DIY Film and Art Festival for NYC #ArtTuesday
For many of us, not being able to go to a movie theater is a big loss. It’s not dire, and there are far more difficult challenges that we’re all facing. Still, for those who love the moviegoing experience, it’s sad not to be able to sit in the dark and dream a communal dream with a goup of strangers.
If you’re missing movies, here’s an NYC-centric film festival you can have right in your own home, from Jonathan Stevenson via Two Coats of Paint:
There’s especially fine below-the-radar fare from the 1990s – a fertile period for independent cinema. From one outstanding movie a veritable festival can arise.
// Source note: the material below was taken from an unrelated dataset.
0.1667, 0.2564], ["H", 0.8333, 0.5, 0.2564], ["H", 0.0, 0.8333, 0.2564], ["H", 1.0, 0.3333, 0.2564], ["Si", 0.1561, 0.7929, 0.7504], ["Si", 0.4307, 0.4272, 0.7969], ["Al", 0.1364, 0.9377, 0.8379], ["O", 0.5499, 0.4722, 0.874], ["N", 0.5446, 0.7013, 0.6951], ["O", 0.6666, 0.9322, 0.6764], ["O", 0.1235, 0.4286, 0.7794], ["O", 0.0103, 0.7428, 0.767], ["O", 0.2394, 0.7176, 0.7601], ["O", 0.8525, 0.3931, 0.9146], ["N", 0.0135, 0.4857, 0.961], ["O", 0.6241, 0.7655, 0.6366], ["O", 0.7882, 0.1218, 0.8294], ["Al", 0.2234, 0.2253, 0.7173], ["Al", 0.1813, 0.5442, 0.7511], ["Al", 0.7317, 0.2484, 0.8459], ["Si", 0.5409, 0.5462, 0.9038], ["O", 0.8612, 0.2638, 0.8725], ["O", 0.9212, 0.1214, 0.684], ["O", 0.9946, 0.8545, 0.8162], ["Si", 0.4869, 0.2985, 0.8754], ["O", 0.5766, 0.9394, 0.726], ["Si", 0.9347, 0.9838, 0.6958], ["O", 0.4241, 0.9401, 0.8421], ["Si", 0.4429, 0.9552, 0.9222], ["O", 0.6879, 0.5691, 0.9184], ["O", 0.7021, 0.3574, 0.7723], ["O", 0.3579, 0.0242, 0.708], ["Si", 0.4796, 0.5969, 0.7251], ["O", 0.8165, 0.9207, 0.7212], ["O", 0.2925, 0.0595, 0.8232], ["O", 0.3704, 0.2206, 0.9604], ["O", 0.1708, 0.1679, 0.9136], ["N", 0.7101, 0.3554, 0.6376], ["Al", 0.1549, 0.4664, 0.9447], ["Si", 0.3159, 0.3424, 0.6504], ["Si", 0.341, 0.9329, 0.65], ["O", 0.1862, 0.3808, 0.6412], ["O", 0.0354, 0.6403, 0.8161], ["O", 0.1366, 0.797, 0.8601], ["O", 0.7826, 0.3929, 0.8251], ["Si", 0.4775, 0.7219, 0.941], ["N", 0.54, 0.7047, 0.9077], ["O", 0.6108, 0.7951, 0.9617], ["O", 0.9815, 0.9448, 0.9615], ["O", 0.8044, 0.1303, 0.6354], ["Si", 0.4458, 0.0875, 0.8304], ["O", 0.8534, 0.6691, 0.9631], ["O", 0.8763, 0.8609, 0.6722], ["O", 0.6579, 0.5411, 0.6757], ["O", 0.173, 0.5817, 0.6814], ["Al", 0.1478, 0.8807, 0.8939], ["Si", 0.6485, 0.8498, 0.7166], ["O", 0.4174, 0.8766, 0.6728], ["N", 0.1214, 0.7768, 0.7135], ["O", 0.5359, 0.4845, 0.7244], ["O", 0.2694, 0.1964, 0.6342], ["O", 0.5285, 0.7862, 0.8553], ["O", 0.3457, 0.6482, 0.6393], ["O", 0.5892, 0.7341, 0.7464], ["O", 0.9205, 0.5545, 0.6822], ["O", 0.2731, 0.3135, 0.7925], ["Si", 0.9693, 0.406, 0.8917], ["O", 0.0413, 0.5116, 0.7285], ["O", 0.2768, 0.8257, 0.6241], ["O", 0.1372, 0.8221, 0.9635], ["O", 0.6684, 0.1517, 0.6802], ["O", 0.2635, 0.6654, 0.8404], ["O", 0.0573, 0.5196, 0.6318], ["Si", 0.8534, 0.3644, 0.9486], ["Si", 0.1681, 0.1617, 0.8797], ["Si", 0.1127, 0.6501, 0.8458], ["O", 0.8176, 0.2101, 0.9597], ["O", 0.4645, 0.8021, 0.8012], ["Si", 0.5971, 0.2243, 0.6577], ["O", 0.9888, 0.1574, 0.7929], ["Si", 0.518, 0.4135, 0.6928], ["O", 0.3143, 0.9566, 0.9074], ["O", 0.5384, 0.3822, 0.8075], ["O", 0.7446, 0.9142, 0.7921], ["N", 0.7, 0.3767, 0.9587], ["Al", 0.7231, 0.7166, 0.6601], ["O", 0.1018, 0.421, 0.909], ["O", 0.3239, 0.5375, 0.735], ["N", 0.3403, 0.348, 0.686], ["O", 0.2055, 0.9295, 0.6636], ["O", 0.3967, 0.8106, 0.9383], ["O", 0.7579, 0.1483, 0.7738], ["O", 0.5585, 0.9631, 0.8995], ["Si", 0.6383, 0.1898, 0.7735], ["O", 0.5058, 0.0677, 0.9498], ["O", 0.5344, 0.1306, 0.746], ["Al", 0.7939, 0.518, 0.6576], ["Si", 0.7783, 0.0907, 0.6679], ["O", 0.5056, 0.2632, 0.908], ["Al", 0.5156, 0.006, 0.701], ["Al", 0.282, 0.2866, 0.938], ["O", 0.8163, 0.6591, 0.6353], ["Si", 0.1216, 0.2845, 0.776], ["N", 0.4748, 0.0867, 0.6372], ["Al", 0.5821, 0.7687, 0.7842], ["Si", 0.0026, 0.8191, 0.9497], ["O", 0.7897, 0.6052, 0.7986], ["Si", 0.1844, 0.5327, 0.6501], ["O", 0.1754, 0.3277, 0.9605], ["Al", 0.5219, 0.2329, 0.9428], ["O", 0.335, 0.5959, 0.959], ["O", 0.3247, 0.2486, 0.8667], ["O", 0.5433, 0.1254, 0.8017], ["O", 0.0199, 0.5301, 0.8686], ["O", 0.2539, 0.9611, 0.7581], ["Si", 0.9577, 0.7139, 0.7995], ["O", 0.4579, 0.4628, 0.6355], ["O", 0.4989, 0.5865, 0.7926], ["Si", 0.0568, 0.6029, 0.7012], ["N", 0.1063, 0.0375, 0.7041], ["O", 0.1196, 0.9974, 0.872], ["Si", 0.3737, 0.0919, 0.7412], ["Si", 0.7083, 0.4378, 0.8017], ["Al", 0.8751, 0.1113, 0.8624], ["Si", 0.6041, 0.8539, 0.8855], ["O", 0.769, 0.9536, 0.8792], ["O", 0.5433, 0.2823, 0.6847], ["O", 0.0534, 0.1838, 0.8633], ["Si", 0.1767, 0.9338, 0.6973], ["O", 0.3531, 0.2219, 0.7389], ["N", 0.5499, 0.2135, 0.8545], ["Si", 0.8195, 0.0793, 0.7963], ["O", 0.007, 0.8001, 0.9163], ["O", 0.3997, 0.4404, 0.9207], ["Si", 0.4202, 0.7966, 0.8334], ["Si", 0.7034, 0.5363, 0.9506], ["O", 0.5699, 0.5201, 0.9669], ["O", 0.1241, 0.2465, 0.7432], ["Al", 0.5015, 0.7698, 0.6629]]}, "structure_after_r2scan": {"lattice_angstrom": [[9.567, 5.524, 0.0], [-9.567, 5.524, 0.0], [0.0, 0.0, 46.993]], "sites_fractional": [["Ga", 0.0044, 0.5016, 0.5947], ["Ga", 0.1772, 0.834, 0.5939], ["Ga", 0.003, 0.0037, 0.5918], ["Ga", 0.1659, 0.3402, 0.5967], ["Ga", 0.3334, 0.6783, 0.5988], ["Ga", 0.3313, 0.1725, 0.5992], ["Ga", 0.4978, 0.5, 0.5985], ["Ga", 0.6601, 0.8228, 0.6], ["Ga", 0.4973, 0.0156, 0.5993], ["Ga", 0.6716, 0.338, 0.5985], ["Ga", 0.8319, 0.6644, 0.5968], ["Ga", 0.8319, 0.1685, 0.5983], ["N", 0.1681, 0.6658, 0.5804], ["N", 0.332, 0.011, 0.5822], ["N", 0.1643, 0.1733, 0.5825], ["N", 0.3332, 0.5068, 0.5842], ["N", 0.5036, 0.8432, 0.5861], ["N", 0.5009, 0.3336, 0.5842], ["N", 0.6658, 0.6635, 0.5829], ["N", 0.8292, 0.9948, 0.5859], ["N", 0.6686, 0.1696, 0.5837], ["N", 0.8379, 0.5028, 0.583], ["N", 0.0042, 0.8348, 0.585], ["N", 0.9981, 0.3303, 0.583], ["Ga", 0.1675, 0.6658, 0.5404], ["Ga", 0.3346, 0.0029, 0.5416], ["Ga", 0.1685, 0.1692, 0.5411], ["Ga", 0.3339, 0.5016, 0.5426], ["Ga", 0.5002, 0.8349, 0.5434], ["Ga", 0.5003, 0.3332, 0.5429], ["Ga", 0.6656, 0.6656, 0.542], ["Ga", 0.8304, 0.9989, 0.5424], ["Ga", 0.6663, 0.167, 0.5425], ["Ga", 0.8333, 0.4995, 0.5419], ["Ga", 0.0004, 0.8319, 0.5416], 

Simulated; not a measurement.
{"series": "Fluorite oxides with 1 Ti on cation sites, in a cell of 32 formula units, stress-free", "what_changes": "the host", "about": "These values are gathered from the members' own records, and the series may have further members that aren't given here. A pair of members is compared in the methods that have both. The methods disagree on it if two put it in opposite orders, each by more than any stated margin, and it's otherwise too close to tell if one is within that margin. Signs are counted likewise. A percentage is null where the mean size is within the margin. Agreement between methods doesn't show that they're right.", "quantities": [{"quantity": "the monoclinic (P2₁/c) phase's energy over the polar phase's, in meV per formula unit", "methods_and_checks": ["DFT, from structures that the learned potential PET-MAD proposed. Each semilocal functional has its own relaxations, and any other method is a single point on those of r²SCAN+rVV10. The nearest checks against measurements follow, for r²SCAN+rVV10. The tetragonal phase's energy over the monoclinic's at 0 K, against the heats of that change in hot HfO2 and ZrO2: 28% too high on 2 values (mark 30%); the change is 98% off. This missed our marks. Whether the dopants with which one lab found a high remanent polarisation (Y, La, Sr, Ba, Nd, Sm and Er) favour polar over monoclinic HfO2, at 6.25%, more than those with a low one (Al, Ga, In, Mg, Co and Ni): 42 of 42 pairs go the right way. This met our marks. The order within either group wasn't tested. Which way HfO2's phases move with more Y, Sr, Ba, Mg or Ce, against experiment: 5 of 6 go the right way. This met our marks. The wrong one is Mg's."], "members": [{"member": "Hf0.5Zr0.5O2", "r²SCAN+rVV10": -40.2, "r²SCAN": -56.7, "PBEsol": -58.0, "LDA": -45.9, "HSE06": -67.0}, {"member": "HfO2", "r²SCAN+rVV10": -46.2, "r²SCAN": -63.4, "PBEsol": -62.7, "LDA": -51.7, "HSE06": -71.3}, {"member": "ZrO2", "r²SCAN+rVV10": -35.5, "r²SCAN": -51.3, "PBEsol": -54.2, "LDA": -41.3, "HSE06": -63.1}], "agreement": {"margin": 2.0, "all methods": {"on_each_member's_sign": {"agree": 3, "disagree": 0}, "on_each_pair's_order": {"agree": 3, "disagree": 0}}, "r²SCAN against r²SCAN+rVV10": {"on_each_member's_sign": {"agree": 3, "disagree": 0}, "on_each_pair's_order": {"agree": 3, "disagree": 0}, "mean_difference": -16.5, "mean_absolute_difference_as_percent_of_the_mean_size": 40.6, "mean_absolute_difference_in_changes_between_members_as_percent_of_their_mean_size": 13.1}, "PBEsol against r²SCAN+rVV10": {"on_each_member's_sign": {"agree": 3, "disagree": 0}, "on_each_pair's_order": {"agree": 3, "disagree": 0}, "mean_difference": -17.7, "mean_absolute_difference_as_percent_of_the_mean_size": 43.5, "mean_absolute_difference_in_changes_between_members_as_percent_of_their_mean_size": 20.6}, "LDA against r²SCAN+rVV10": {"on_each_member's_sign": {"agree": 3, "disagree": 0}, "on_each_pair's_order": {"agree": 3, "disagree": 0}, "mean_difference": -5.67, "mean_absolute_difference_as_percent_of_the_mean_size": 13.9, "mean_absolute_difference_in_changes_between_members_as_percent_of_their_mean_size": 2.8}, "HSE06 against r²SCAN+rVV10": {"on_each_member's_sign": {"agree": 3, "disagree": 0}, "on_each_pair's_order": {"agree": 3, "disagree": 0}, "mean_difference": -26.5, "mean_absolute_difference_as_percent_of_the_mean_size": 65.2, "mean_absolute_difference_in_changes_between_members_as_percent_of_their_mean_size": 23.4}}}, {"quantity": "the tetragonal (P4₂/nmc) phase's energy over the polar phase's, in meV per formula unit", "methods_and_checks": ["DFT, from structures that the learned potential PET-MAD proposed. Each semilocal functional has its own relaxations, and any other method is a single point on those of r²SCAN+rVV10. The nearest checks against measurements follow, for r²SCAN+rVV10. The tetragonal phase's energy over the monoclinic's at 0 K, against the heats of that change in hot HfO2 and ZrO2: 28% too high on 2 values (mark 30%); the change is 98% off. This missed our marks. Whether the dopants with which one lab found a high remanent polarisation (Y, La, Sr, Ba, Nd, Sm and Er) favour polar over monoclinic HfO2, at 6.25%, more than those with a low one (Al, Ga, In, Mg, Co and Ni): 42 of 42 pairs go the right way. This met our marks. The order within either group wasn't tested. Which way HfO2's phases move with more Y, Sr, Ba, Mg or Ce, against experiment: 5 of 6 go the right way. This met our marks. The wrong one is Mg's."], "members": [{"member": "Hf0.5Zr0.5O2", "r²SCAN+rVV10": 46.3, "r²SCAN": 47.8, "PBEsol": 43.9, "LDA": 34.2, "HSE06": 45.1}, {"member": "HfO2", "r²SCAN+rVV10": 72.8, "r²SCAN": 72.9, "PBEsol": 67.8, "LDA": 62.7, "HSE06": 66.6}, {"member": "ZrO2", "r²SCAN+rVV10": 21.1, "r²SCAN": 24.0, "PBEsol": 21.2, "LDA": 6.9, "HSE06": 24.8}], "agreement": {"margin": 2.0, "all methods": {"on_each_member's_sign": {"agree": 3, "disagree": 0}, "on_each_pair's_order": {"agree": 3, "disagree": 0}}, "r²SCAN against r²SCAN+rVV10": {"on_each_member's_sign": {"agree": 3, "disagree": 0}, "on_each_pair's_order": {"agree": 3, "disagree": 0}, "mean_difference": 1.5, "mean_absolute_difference_as_percent_of_the_mean_size": 3.2, "mean_absolute_difference_in_changes_between_members_as_percent_of_their_mean_size": 5.4}, "PBEsol against r²SCAN+rVV10": {"on_each_member's_sign": {"agree": 3, "disagree": 0}, "on_each_pair's_order": {"agree": 3, "disagree": 0}, "mean_difference": -2.43, "mean_absolute_difference_as_percent_of_the_mean_size": 5.3, "mean_absolute_difference_in_changes_between_members_as_percent_of_their_mean_size": 9.9}, "LDA against r²SCAN+rVV10": {"on_each_member's_sign": {"agree": 3, "disagree": 0}, "on_each_pair's_order": {"agree": 3, "disagree": 0}, "mean_difference": -12.1, "mean_absolute_difference_as_percent_of_the_mean_size": 26.0, "mean_absolute_difference_in_changes_between_members_as_percent_of_their_mean_size": 7.9}, "HSE06 against r²SCAN+rVV10": {"on_each_member's_sign": {"agree": 3, "disagree": 0}, "on_each_pair's_order": {"agree": 3, "disagree": 0}, "mean_difference": -1.23, "mean_absolute_difference_as_percent_of_the_mean_size": 7.9, "mean_absolute_difference_in_changes_between_members_as_percent_of_their_mean_size": 19.1}}}, {"quantity": "the polar phase's gap, in eV", "methods_and_checks": ["DFT, from structures that the learned potential PET-MAD proposed. Each semilocal functional has its own relaxations, and any other method is a single point on those of r²SCAN+rVV10. The gap counts a defect's level. The nearest checks against measurements follow. The HSE06 gap, against a film of Hf0.5Zr0.5O2: 6% too high on 1 value (mark 10%). This met our marks."], "members": [{"member": "Hf0.5Zr0.5O2", "r²SCAN+rVV10": 3.41, "r²SCAN": 3.41, "PBEsol": 3.03, "LDA": 3.05, "HSE06": 4.69}, {"member": "HfO2", "r²SCAN+rVV10": 3.39, "r²SCAN": 3.39, "PBEsol": 3.02, "LDA": 3.04, "HSE06": 4.69}, {"member": "ZrO2", "r²SCAN+rVV10": 3.43, "r²SCAN": 3.44, "PBEsol": 3.04, "LDA": 3.06, "HSE06": 4.7}], "agreement": {"margin": 0.03, "all methods": {"on_each_member's_sign": {"agree": 3, "disagree": 0}, "on_each_pair's_order": {"agree": 0, "disagree": 0, "too_close_to_tell": 3}}, "r²SCAN against r²SCAN+rVV10": {"on_each_member's_sign": {"agree": 3, "disagree": 0}, "on_each_pair's_order": {"agree": 1, "disagree": 0, "too_close_to_tell": 2}, "mean_difference": 0.00333, "mean_absolute_difference_as_percent_of_the_mean_size": 0.1, "mean_absolute_difference_in_changes_between_members_as_percent_of_their_mean_size": null}, "PBEsol against r²SCAN+rVV10": {"on_each_member's_sign": {"agree": 3, "disagree": 0}, "on_each_pair's_order": {"agree": 0, "disagree": 0, "too_close_to_tell": 3}, "mean_difference": -0.38, "mean_absolute_difference_as_percent_of_the_mean_size": 11.1, "mean_absolute_difference_in_changes_between_members_as_percent_of_their_mean_size": null}, "LDA against r²SCAN+rVV10": {"on_each_member's_sign": {"agree": 3, "disagree": 0}, "on_each_pair's_order": {"agree": 0, "disagree": 0, "too_close_to_tell": 3}, "mean_difference": -0.36, "mean_absolute_difference_as_percent_of_the_mean_size": 10.6, "mean_absolute_difference_in_changes_between_members_as_percent_of_their_mean_size": null}, "HSE06 against r²SCAN+rVV10": {"on_each_member's_sign": {"agree": 3, "disagree": 0}, "on_each_pair's_order": {"agree": 0, "disagree": 0, "too_close_to_tell": 3}, "mean_difference": 1.28, "mean_absolute_difference_as_percent_of_the_mean_size": 37.6, "mean_absolute_difference_in_changes_between_members_as_percent_of_their_mean_size": null}}}, {"quantity": "the barrier to uniform reversal by the tetragonal structure, in meV per formula unit", "methods_and_checks": ["DFT, from structures that the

Nick Gomez’s Laws of Gravity (1992) is a rough gem. Set in pre-gentrification Greenpoint and Williamsburg and shot in handheld verité style, it spans a few hectic days in the lives of half a dozen white working-class friends and associates who have, to a greater or lesser degree, consigned themselves to the distant margins of productive society. For the men in this crew, successful petty crime passes for upward mobility, though some get righteously nervous when it attains the level of gunrunning. The film approaches, if by a measure it doesn’t reach, the cold, incisive brilliance of Ulu Grosbard’s Straight Time (1978), starring Dustin Hoffman, Theresa Russell, and M. Emmet Walsh, which mines the core tragedy of the career criminal. Uglier and more serious than Sam Henry Kass’s kindred 1994 antediluvian Red Hook romp The Search for One-Eyed Jimmy – a droll shaggy-dog story rich with cameos and before-they-were-famous appearances – Laws of Gravity is more about grim doom than jaunty survival.